This market dynamic may overwhelms the signals from this specific report. However, one thing that does stand out from the report is that feedlots are quickly becoming more current.

The supply of cattle on feed +120 days is now down 6.3 per cent from last year. Saturday slaughter was 31,000 head this week and some expected packers to run heavy Saturday slaughter into May.

Currentness is something that feedlots struggled with last year and it may be what finally helps set a more stable floor under prices going forward.

Cold Storage: The supply of beef, pork and poultry in cold storage at the end of March was 2.235 billion pounds, 0.7 per cent lower than a year ago and 1.2 per cent lower than the previous month.

In four of the last five years March inventories increased from the previous month. Only in 2014 inventories were down.

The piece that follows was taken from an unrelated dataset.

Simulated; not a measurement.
{"formula": "YCuO2", "space_group": "R-3m", "property": "point defect", "of": {"defect": "Dy on Y's site"}, "method": {"name": "HSE06 supercell at one k-point, with the atoms held where r²SCAN left them after a search in PBEsol, and corrected for its size, with the 4f electrons of Dy held in the core, as many as Dy³⁺ has", "program": "VASP 6.6.1, with our DFT code for the band gap and the permittivities, and pydefect 0.10.1 for the correction", "known_error": "This sort of defect wasn't checked systematically, but donors' levels deeper than 0.1 eV were 0.3 eV from measured ones on average, and anion vacancies' 0.5 eV; any level at which the 4f shell of Dy gains or loses an electron is missing, and so is any charge that needs one."}, "notes": ["Charges from +2 to −2 were calculated, in a supercell of 64 atoms whose images lie 9.9 Å apart. There, at one mean-value k-point, away from Γ, VASP relaxed 13 defect structures with PBEsol, and then, with r²SCAN, the best at each charge that the defect held. A relaxation stops, often at its first step in the second functional, once it is predicted to gain under 4 meV more in the first or 8 meV in the second, and that gain is counted. One that runs out of steps may have up to 50 meV left. The size correction (after Kumagai and Oba) uses a static permittivity of 7.7 to 11.7 by axis.", "The 4f electrons of Dy are held in the core, so any band edge, level or trapping that they would bring is left out.", "An electron that might trap itself beside it wasn't sought. Only the nearest neighbours are listed, so longer bonds may be left out.", "The remaining notes are on the crystal's structure and ground state.", "r²SCAN binds monovalent Cu in oxides too weakly against divalent Cu and the metal, by about 0.1 eV for each Cu atom in our test against measurement. So it makes Cu₂O unstable against CuO and Cu, though the real one is stable.", "r²SCAN puts Cu's and Ag's filled d levels too high, so such a compound's gap is typically 0.8 to 1.5 eV too narrow, and can close."], "caution": "Some of these results are doubtful; see the notes after them.", "values": {"host_band_gap_eV": 3.92, "stable_charges": [0, -2], "further_charges_may_be_stable": true, "transition_levels": [{"charges": "0/-2", "above_valence_band_eV": 3.54, "below_conduction_band_eV": 0.38}]}, "structure": {"cell": {"a": 3.533, "c": 17}, "sites": [["Y", "3a", 0, 0, 0], ["Cu", "3b", 0, 0, 0.5], ["O", "6c", 0, 0, 0.3936]], "relaxed_in": "r²SCAN", "starting_structure": "a calculated one from the Materials Project"}, "ground_state": {"method": "r²SCAN", "program": "our DFT code", "energy_above_hull_meV_per_atom": 21, "magnetic_order": "none"}, "notes_on_the_results": {"notes": ["VASP then ran HSE06 on four of the defect's structures and on the perfect cell, with the atoms held. Those are the states that were stable in r²SCAN or might become so, and the hybrid hasn't tested any other charge. The valence-band top is the perfect cell's highest level, moved by r²SCAN's step from its k-point to the true top, and the gap of 3.9 eV is HSE06's by our DFT code.", "The study in r²SCAN has these doubts. A hole traps itself beside it by 0.18 eV, and in the perfect crystal by 0.17 eV, so the defect hardly binds it, and the energy and levels at a charge of +1 aren't counted. The hybrid ran only on its structures, so a level beside a charge of +1 isn't settled here either.", "As the Fermi level rises through the gap, the defect's charge goes from 0 to −2. (0/−2) lies 3.54 eV above the valence-band top and 0.38 eV below the conduction-band bottom. It takes more than one electron at once (negative U), and there the charge −1 lies 0.31 eV higher. No positive state was found to be stable in the gap (though the crossing (+1/0) lies only 0.08 eV inside the valence band).", "Counting from the valence-band top, the study from r²SCAN's energies, in the same gap, has (+1/0) at 0.18 eV; (0/−2) at 3.34 eV. That study's energy at a charge of +1 isn't plain r²SCAN's, whose self-interaction tends to spread a carrier. The trapped hole's energy is taken from its orbital, as calculated in the same structure without that carrier. Not all of that study's levels are settled.", "At a charge of 0, it has 6 O at 2.28 Å, where Y had 6 O at 2.28 Å. At a charge of −2, it has 6 O at 2.31 to 2.36 Å, where Y had 6 O at 2.28 Å, and lies 0.3 Å off the site.", "In the study in r²SCAN, the last electron at a charge of −2 is bound hardly more deeply, if at all, than one that traps itself in the perfect crystal, which gains perhaps 0.69 eV with its self-interaction avoided. So it may belong or pass to the host, and that charge may not be stable. HSE06 often makes so wide a gap too narrow, by a few tenths of an eV or, in the widest, by over 2 eV, so levels may lie further from one edge or both than is given, and one just inside the true gap may be missed.", "Another form of this crystal is 1 meV per atom lower, so this one may be unstable to a distortion that this supercell can't hold."]}, "run_times": {"this_property": ["Our DFT code, r²SCAN single point (4 atoms, 196 k-points): 4 s on 4 vCPUs (AMD EPYC).", "Our DFT code, HSE06 single point with band energies, 2 runs (4 atoms, 196 k-points): 15 s (bands at 1 k-point) and 17 s (bands at 3 k-points) on 16 vCPUs (AMD EPYC).", "Our DFT code, r²SCAN single point with band energies (4 atoms, 320 k-points, bands at 4 k-points): 4 s on 4 vCPUs (AMD EPYC).", "Our DFT code, r²SCAN DFPT Γ-point phonons, permittivity and Born charges with their ground state (4 atoms, 256 k-points, further k-points of its own for the field's response): 19 s on 4 vCPUs (AMD EPYC).", "pydefect, finite-size charge corrections, 20 runs: 2 to 6 s each on 4 vCPUs (AMD EPYC), summing to 67 s.", "Its runs, timed or not, include those on the perfect crystal, and the semilocal search for the defect's structures."]}}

The fact that inventories declined should be seen as positive for prices going into the high demand spring period.

Total beef in cold storage was 467.0 million pounds, 3 per cent lower than the previous year and 0.5 per cent lower than the five year average. Beef inventories declined 5 per cent compared to the previous month and they are now 10 per cent lower than just two months ago.

The backlog of fat trim has been cleaned up and lower imports also have contributed to the reduction in beef refrigerated stocks. This may be viewed as supportive for beef prices going into Memorial Day.

Total pork inventories at the end of March were 614.2 million pounds, 8.7 per cent lower than a year ago and now 0.3 per cent lower than the five year average.

March inventories also were down 2.4 per cent from the previous month, in line with the normal drawdown for this time of year, helped in part by an early Easter (lower ham inventories).

Pork belly stocks were down 4.8 per cent from last year but inventories of pork ribs are up 27 per cent and inventories of pork loins were up 13 per cent. Probably one of the more supportive items in the report was the inventory of pork trim, down 35 per cent from last year and 23.5 per cent lower than the five year average.

Hog slaughter has been relatively high in Q1 but trim markets appear to be very current and this has likely been the reason for the sharp price escalation in pork trim values the last two weeks. The price of 72CL pork trim is now almost double year ago levels.